I recently asked her what she was reading. Her reply:
Beside my bed, I like to keep a mix of new books and a few favorites in case I’m in the mood to be nourished by something already familiar. Recently, I’ve been rereading Near to the Wild Heart, a first novel by the brilliant Brazilian writer Clarice Lispector. I’ve read all of Lispector’s novels more than once, and The Passion According to G.H. probably four times. With a Lispector novel, I find I can open to almost any page and come across a question or insight that brings a new sharpness to my thinking about whatever I’ve been mulling over during the day.

I’ve also been rereading Elizabeth Macklin’s first book of poems, A Woman Kneeling in the Big City. When I read one of Macklin’s poems at night, some of the lines will replay themselves the next day while I’m out in the New York she writes about. It’s wonderful to have her lyrical descriptions ringing in my head as I move on and off the subway.

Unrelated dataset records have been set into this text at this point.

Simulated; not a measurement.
{"series": "On YF₃(010), one Y atom takes one acac after another", "what_changes": "their number", "about": "These values are gathered from the members' own records, and the series may have further members that aren't given here. A pair of members is compared in the methods that have both. The methods disagree on it if two put it in opposite orders, each by more than any stated margin, and it's otherwise too close to tell if one is within that margin. Signs are counted likewise. A percentage is null where the mean size is within the margin. Agreement between methods doesn't show that they're right.", "quantities": [{"quantity": "the energy to take up the last ligand from its acid, in eV", "methods_and_checks": ["A model of a step in thermal atomic layer etching. Materials and reagents are varied systematically, so this pair needn't be a known or workable etch. Each value is the energy of its equation's right side less the left, so a large positive one is a very unfavourable step. What isn't in square brackets is a gas. Each gas is the one written molecule, though some would condense or form dimers, as those of Al and Ga do strongly. Plane-wave PAW DFT, with no zero-point terms. Learned potentials proposed the structures, r²SCAN+rVV10 converged them, and any other method is a single point on those. RPBE has no dispersion term, so can put a state that dispersion binds, as it does a large adsorbed molecule, far too high. This sort missed our check against the temperatures at which chlorosilanes and TiCl₄ begin to etch fluoride powders, which tests only an order. Over 17 cases, the energy of an atom's whole removal from one flat face in r²SCAN+rVV10 put 28 of 38 like pairs (74%) in the measured order, where the mark was 75% and chance gives 50%. Those cases rest on seven slabs, and no other ligand or sort of surface was tested. With two or more ligands on the atom, one search alone can miss a far lower form. On matching slabs of Hf and Zr compounds, its summed uptakes agreed within about 0.2 eV for one ligand, but with more they differed by 0.6 to 1.5 eV in 10 of 38 pairs. With a deeper search on both, 10 of 64 pairs still differed by 0.5 to 3.0 eV."], "members": [{"member": "1", "note": "[surface] + Hacac → [Y with 1 acac] + HF. acac is acetylacetonate.", "r²SCAN+rVV10": -0.08, "HSE06-D3(BJ)": -0.16, "rev-vdW-DF2": 0.02, "RPBE": 0.75, "ωB97M-V": -0.19}, {"member": "2", "note": "[Y with 1 acac] + Hacac → [Y with 2 acac] + HF. acac is acetylacetonate.", "r²SCAN+rVV10": 0.08, "HSE06-D3(BJ)": 0.03, "rev-vdW-DF2": 0.19, "RPBE": 1.21, "ωB97M-V": -0.07}, {"member": "3", "note": "[Y with 2 acac] + Hacac → [Y with 3 acac] + HF. acac is acetylacetonate. By a learned potential, the surface with 3 acac on its Y atom and 3 F fewer is metastable by about 0.6 eV.", "r²SCAN+rVV10": 0.43, "HSE06-D3(BJ)": 0.48, "rev-vdW-DF2": 0.65, "RPBE": 2.0, "ωB97M-V": 0.29}], "agreement": {"margin": 0.03, "all methods but RPBE": {"on_each_member's_sign": {"agree": 1, "disagree": 1, "too_close_to_tell": 1}, "on_each_pair's_order": {"agree": 3, "disagree": 0}}, "all methods": {"on_each_member's_sign": {"agree": 1, "disagree": 2}, "on_each_pair's_order": {"agree": 3, "disagree": 0}}, "HSE06-D3(BJ) against r²SCAN+rVV10": {"on_each_member's_sign": {"agree": 2, "disagree": 0, "too_close_to_tell": 1}, "on_each_pair's_order": {"agree": 3, "disagree": 0}, "mean_difference": -0.0267, "mean_absolute_difference_as_percent_of_the_mean_size": 30.5, "mean_absolute_difference_in_changes_between_members_as_percent_of_their_mean_size": 25.5}, "rev-vdW-DF2 against r²SCAN+rVV10": {"on_each_member's_sign": {"agree": 2, "disagree": 0, "too_close_to_tell": 1}, "on_each_pair's_order": {"agree": 3, "disagree": 0}, "mean_difference": 0.143, "mean_absolute_difference_as_percent_of_the_mean_size": 72.9, "mean_absolute_difference_in_changes_between_members_as_percent_of_their_mean_size": 23.5}, "ωB97M-V against r²SCAN+rVV10": {"on_each_member's_sign": {"agree": 2, "disagree": 1}, "on_each_pair's_order": {"agree": 3, "disagree": 0}, "mean_difference": -0.133, "mean_absolute_difference_as_percent_of_the_mean_size": 67.8, "mean_absolute_difference_in_changes_between_members_as_percent_of_their_mean_size": 7.8}, "RPBE against r²SCAN+rVV10": {"on_each_member's_sign": {"agree": 2, "disagree": 1}, "on_each_pair's_order": {"agree": 3, "disagree": 0}, "mean_difference": 1.18, "mean_absolute_difference_as_percent_of_the_mean_size": 598.3, "mean_absolute_difference_in_changes_between_members_as_percent_of_their_mean_size": 145.1}}}, {"quantity": "the energy for the atom to leave with its ligands, in eV", "methods_and_checks": ["A model of a step in thermal atomic layer etching. Materials and reagents are varied systematically, so this pair needn't be a known or workable etch. Each value is the energy of its equation's right side less the left, so a large positive one is a very unfavourable step. What isn't in square brackets is a gas. Each gas is the one written molecule, though some would condense or form dimers, as those of Al and Ga do strongly. Plane-wave PAW DFT, with no zero-point terms. Learned potentials proposed the structures, r²SCAN+rVV10 converged them, and any other method is a single point on those. RPBE has no dispersion term, so can put a state that dispersion binds, as it does a large adsorbed molecule, far too high. This sort missed our check against the temperatures at which chlorosilanes and TiCl₄ begin to etch fluoride powders, which tests only an order. Over 17 cases, the energy of an atom's whole removal from one flat face in r²SCAN+rVV10 put 28 of 38 like pairs (74%) in the measured order, where the mark was 75% and chance gives 50%. Those cases rest on seven slabs, and no other ligand or sort of surface was tested. With two or more ligands on the atom, one search alone can miss a far lower form. On matching slabs of Hf and Zr compounds, its summed uptakes agreed within about 0.2 eV for one ligand, but with more they differed by 0.6 to 1.5 eV in 10 of 38 pairs. With a deeper search on both, 10 of 64 pairs still differed by 0.5 to 3.0 eV."], "members": [{"member": "1", "note": "[Y with 1 acac] → [vacancy] + YF₂(acac).", "r²SCAN+rVV10": 5.83, "HSE06-D3(BJ)": 5.28, "rev-vdW-DF2": 4.83, "RPBE": 2.15, "ωB97M-V": 5.96}, {"member": "2", "note": "[Y with 2 acac] → [vacancy] + YF(acac)₂.", "r²SCAN+rVV10": 5.35, "HSE06-D3(BJ)": 4.84, "rev-vdW-DF2": 4.35, "RPBE": 0.8, "ωB97M-V": 5.56}, {"member": "3", "note": "[Y with 3 acac] → [vacancy] + Y(acac)₃. By a learned potential, the 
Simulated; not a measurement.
{"formula": "CePtIn4", "space_group": "Cmcm", "property": "magnetic moments under pressure", "method": {"name": "r²SCAN, from cells of slightly less and more volume with the shape and atoms relaxed, at 0 K", "program": "dft", "known_error": "In our tests of r²SCAN on three strongly magnetic metals, the net moment's fall with pressure was within 12% of the measured one in two of them, but three times too small in YFe₂, and in 29 crystals whose d ln m/d ln V was 1 or more, another meta-GGA found no magnetic order in half, and typically differed by a factor of two in the rest."}, "notes": ["The values leave out spin–orbit coupling.", "The remaining notes are on the crystal's structure and ground state.", "r²SCAN leaves the 4f electron of trivalent Ce at the Fermi level, which can make an insulator a metal. A partly filled 4f shell has several states in r²SCAN, and a calculation can end in one that is up to 0.1 eV per atom above the lowest.", "r²SCAN can give a metal moments that are too large, or that the real one lacks, and can choose the wrong order."], "caution": "Some of these results are doubtful; see the notes after them.", "structure": {"cell": {"a": 4.557, "b": 16.957, "c": 7.397}, "sites": [["Ce", "4c", 0, 0.3794, 0.25], ["Pt", "4c", 0, 0.7243, 0.25], ["In", "4a", 0, 0, 0], ["In", "4c", 0, 0.5674, 0.25], ["In", "8f", 0, 0.1834, 0.0479]], "relaxed_in": "r²SCAN", "starting_structure": "a calculated one from the Open Quantum Materials Database"}, "values": {"log_moment_slope_with_log_volume": 0.41, "hydrostatic_bulk_modulus_GPa": 76.4}, "ground_state": {"method": "r²SCAN", "program": "dft", "energy_above_hull_meV_per_atom": 2, "magnetic_order": "antiferromagnetic"}, "notes_on_the_results": {"notes": ["With 2% less and more volume (steps of 0.02 in ln V), and the shape and atoms relaxed, in the same magnetic order, the pressure changes by +1.61 and −1.45 GPa, which is a bulk modulus of 76.4 GPa. Each 1% of volume changes a by 0.28%, b by 0.31% and c by 0.40%.", "The integral of the spin density's size, which is 0.20 μB per atom, changes by −0.82% when squeezed and by +0.84% when stretched, so d ln m/d ln V is 0.41.", "Its elastic constants didn't settle whether the structure is mechanically stable, and these results are for it with its symmetry kept."]}, "run_times": {"this_property": ["r²SCAN relaxation in a fixed cell, with its SCF unconverged, 11 runs (24 atoms, 180 k-points, spin-polarised): 8.2 to 34 min each on 16 vCPUs, summing to 3.1 h.", "r²SCAN relaxation in a fixed cell, 11 runs (24 atoms, 180 k-points, spin-polarised): from 42 min to 2.1 h (both of those: 5 steps) on 32 vCPUs, summing to 17 h.", "Together these used 579 vCPU-hours."]}}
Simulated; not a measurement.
{"formula": "CaIr4B4", "space_group": "P4_2/nmc", "property": "orbital make-up of the electronic states", "method": {"name": "r²SCAN, with Löwdin's projections of the states", "program": "our DFT code", "known_error": "In our tests on 61 crystals, our DFT code and VASP agreed within 0.05 eV on a centre and 1 point on a share nine times in ten, but another choice of orbitals often changes a share by 10 to 60% of itself, and typically moves a centre by 0.1 eV, or by 0.3 for an early metal's d and 0.7 for a metal's p."}, "notes": ["Our DFT code projects the states on free atoms' orbitals, made orthogonal by Löwdin's method, and our own script averages over energy, so counts and shares are approximate.", "A shell's centre is the mean energy of the middle 80% of its filled states, over all its element's atoms, and its marks are the means around their 10% and 90% points. Its count includes its share of the bonds, so a formally empty shell has one too.", "Energies are from the Fermi level, and states are counted down to −12 eV, or −17 for B 2p. A shell may have gaps between its marks, so its centre is a mean and needn't be a level. Weight in a distant band can pull a mark far out, and the centre too.", "Densities of states are of both spins, and are converged to about 5%, except beside narrow peaks and in dips. Those at the Fermi level are averaged over about 0.1 eV, so beside a steep edge they take in its tail.", "The rest of the states lies in shells that aren't named, such as most elements' outer s, or in no orbital, as between the atoms. Most metals' empty p shells aren't projected on, so their neighbours' counts and shares take in part of that weight.", "The empty d shell of Ca is projected on for the shares, and not for the counts.", "The d shell of Ca is wide enough to take in part of the neighbours' states, so its weight at the Fermi level can be too high.", "These states are calculated without spin–orbit coupling, which would split Ir 5d."], "values": {"filled_shells": {"Ir 5d": {"electrons_per_atom": 7.9, "centre_eV": -3.98, "lower_mark_eV": -7.4, "upper_mark_eV": -1.3}, "B 2p": {"electrons_per_atom": 2.6, "centre_eV": -5.38, "lower_mark_eV": -8.9, "upper_mark_eV": -1.8}}, "states_at_the_fermi_level_per_eV_per_atom": 0.37, "mean_states_per_eV_per_atom_in_ranges_from_the_fermi_level": {"−1.5 to 0 eV": 0.37, "−0.3 to 0 eV": 0.35, "0 to 0.3 eV": 0.35, "0 to 1.5 eV": 0.33}, "shares_at_the_fermi_level_percent": {"Ir 5d": 59, "B 2p": 22, "Ca 3d": 7, "the rest": 11}, "states_at_the_fermi_level_per_eV_per_atom_of_its_element": {"Ca 3d": 0.25, "Ir 5d": 0.49, "B 2p": 0.18}}, "structure": {"origin_choice": 2, "cell": {"a": 5.388, "c": 7.365}, "sites": [["Ca", "2a", 0.75, 0.25, 0.75], ["Ir", "8g", 0.25, 0.5028, 0.6062], ["B", "8g", 0.25, 0.0739, 0.9038]], "relaxed_in": "r²SCAN", "starting_structure": "a calculated one from the Alexandria database"}, "ground_state": {"method": "r²SCAN", "program": "our DFT code", "energy_above_hull_meV_per_atom": 96, "magnetic_order": "none"}, "notes_on_the_results": {"notes": ["Within 1.5 eV of the Fermi level the density of states, per eV and atom and averaged over about 0.1 eV, is highest (0.85) at the lower end of that range. Within 1.5 eV of the Fermi level it is lowest (0.14) at −0.70 eV.", "The remaining notes are on the crystal's structure and ground state.", "The crystal lies 96 meV per atom above another structure of this formula, one from Alexandria in space group P4_2/n."]}, "run_times": {"this_property": ["Our DFT code, r²SCAN single point with density of states, 2 runs (18 atoms, 245 k-points, 1,296-point k-mesh for the density of states): 16 to 37 s each on 16 vCPUs.", "Of these, the runs added for the analysis of the shells (methods run: r²SCAN) used 9.9 vCPU-minutes.", "Of these, the runs added for the analysis of the Fermi level (methods run: r²SCAN) used 4.3 vCPU-minutes.", "A calculation may also rest on runs that weren't added for it."]}}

As for books I’ve been reading for the first time, I would recommend the under-recognized, absolutely amazing poems of Vasko Popa. Charles Simic’s translations of Popa in Homage to the Lame Wolf are incredible, especially in the series “The Little Box.” Popa fits the whole mystifying world into The Little Box. The series is full of gorgeous surprises. In “The Craftsmen of the Little Box,” Popa writes:

Don’t open the little box

Heaven’s hat will fall out of her


Don’t close her for any reason


She’ll bite the trouser-leg of eternity

Who knew that eternity wore trousers or that heaven needed a hat? And doesn’t the world seem a little more promising when even eternity and heaven have to get dressed?
Novey's poems available online include "Aubade," "Maddox Road," and "Definition of Stranger."